That one time without the mutex

Peter Naulls
Adventures in Software Development
3 min readNov 30, 2019

Every developer who starts with threading soon learns about the necessity of locking structures. The reason is pretty simple — if your program has two threads of execution, and there’s any chance at all one of them will alter the structure, then you need to lock between them.

The exact way you do this varies a bit by language, but the old school way of doing this in C and C++ is with a boring mutex, which you claim before you access the structure and then release after.

Without such locking, there’s a chance that one of threads can alter the structure whilst the other is part way through reading — if that’s pointer, or there’s assumptions about the atomicity of the values, well, bad news if you can’t control the sequencing. Even if it’s “incredibly rare”, or “one in a million” or whatever you want to tell yourself, it’s probably going to happen, and the consequences and likely crash are going to be unpredictable.

You really need that lock

As an aside, it is sometimes (very occasionally) possible to get away without full locking and instead make use of simple flags. Such cases have to be engineered very carefully, and are most suited to situations where you’re OK with sometimes having junk in a buffer (e.g, video transitions). Even so, it can be hard to guarantee things.

The mutex works, because it ensures that only thread can claim the mutex at once — this is done (at least in old school computer architecture terms) by disabling interrupts and therefore thread context switches during the claim.

Novice software developers starting with threads learn at least some version of the above, or least they understand that data can be shared by threads and that’s “bad”.

So, what happened?

(Some details obfuscated to (a) avoid strict identification and (b) because I forget some of the precise details and (c) because I feel like it)

I was running some recent code from a co-worker through a memory checker (valgrind) and spotted some corruption. Upon code inspection, it was obvious it was one these cases; and upon further check, it was obvious that a similar section of code using a different structure was also at risk. And so, I did what and good developer would do, and politely pointed these out. As some background, this was a mid-level developer known for over-complex solutions.

What was his response? Reluctant agreement with the first section of code, but firm denial of the second section. His reasoning? “QA didn’t report a problem with it”.

*facepalm*

Now, I can already hear many of you already lining up your objections, but let’s lay this out fully:

  1. QA indeed hadn’t seen it — their focus had been on an older version of the code for a release candidate and would be for a while longer.
  2. QA was unlikely to be running memory checkers — such things are typically outside their remit and understanding. Nevertheless, I did later on instruct them in its use.
  3. What exactly would QA be reporting anyway? Some mysterious crash later on? Some unexplained transient behavior.

When I went on to explain that lock requirements are necessary, he wanted everyone to gather around a large screen and do a code review. It’s unclear what he hoped to achieve with this.
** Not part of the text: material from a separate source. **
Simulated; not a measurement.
{"formula": "Sr2NiIr3Si4", "space_group": "P-4m2", "property": "Bader charges", "method": {"name": "r²SCAN, with Bader's analysis of the density", "program": "our DFT code", "known_error": "In our tests on over 100 crystals, our DFT code's and VASP's mean charges of an element differed by 0.01 e in the median, and by about 0.3 e at most, in perchlorates, where our DFT code's match a calculation with all the electrons."}, "notes": ["Sites are numbered by element in the order of the structure's list, and are given only where an element's atoms differ by 0.05 e or more.", "A Bader charge is not an oxidation state: in a salt it's usually smaller, and in an alloy it also counts how the atoms share the space.", "Our own script averages the atoms' charges, and gives any maximum of the density on a bond between two like atoms of a non-metal or metalloid to those atoms.", "Electrons between the atoms, as in an electride, count as an atom's unless the density has a maximum there.", "The values leave out spin–orbit coupling."], "caution": "The crystal's structure or ground state is in some doubt; see the notes after the results.", "values": {"mean_charges_e": {"Sr": 1.38, "Ni": -0.24, "Ir": -1.9, "Si": 0.8}, "charges_of_unlike_sites_e": {"Ir1": -1.76, "Ir2": -1.97, "Si1": 1.08, "Si2": 1.09, "Si3": 0.51}, "mean_basin_volumes_Å3": {"Sr": 16.2, "Ni": 14.4, "Ir": 25.2, "Si": 12.9}}, "structure": {"cell": {"a": 4.163, "c": 10.031}, "sites": [["Sr", "2g", 0, 0.5, 0.2494], ["Ni", "1a", 0, 0, 0], ["Ir", "1b", 0.5, 0.5, 0], ["Ir", "2g", 0, 0.5, 0.6255], ["Si", "1c", 0.5, 0.5, 0.5], ["Si", "1d", 0, 0, 0.5], ["Si", "2g", 0, 0.5, 0.8801]], "relaxed_in": "r²SCAN", "starting_structure": "a calculated one from the Alexandria database"}, "ground_state": {"method": "r²SCAN", "program": "our DFT code", "energy_above_hull_meV_per_atom": 99, "magnetic_order": "ferromagnetic", "kind_of_order_is_decided_in_this_method": false}, "notes_on_the_results": {"notes": ["The remaining notes are on the crystal's structure and ground state.", "The magnetic order is undecided, since the lowest states are too close to rank with confidence. DFT often gives a metal weak moments that the real one lacks, so this one's may not be real."]}, "run_times": {"this_property": ["Our DFT code, r²SCAN single point with Bader charges (10 atoms, 576 k-points, spin-polarised): 41 s on 16 vCPUs (AMD EPYC)."]}}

When my patience eventually ran down, the baton was taken up by a co-worker. He pointed out rightly that there might be some performance concerns here — indeed, locks can be “expensive” in some cases — but the developer didn’t take up this line of argument, and in practice, this wasn’t empirically supported.

The argument was eventually “won”, but probably not for the right reasons.

Conclusions

This is of course a classic case of the cost of fixing bugs. In the classic book, “The Mythical Man Month”, it’s pointed out that the time cost of fixing bugs at each stage of software lifecycle goes up exponentially:

  • Fixing when I had pointed it out (or the original developer doing the right thing) — minutes.
  • Cost of QA spotting “a problem” then go around with a developer to narrow down the problem code change — hours.
  • Cost of a beta tester running into problems — days.

And so it goes. Always check your locks.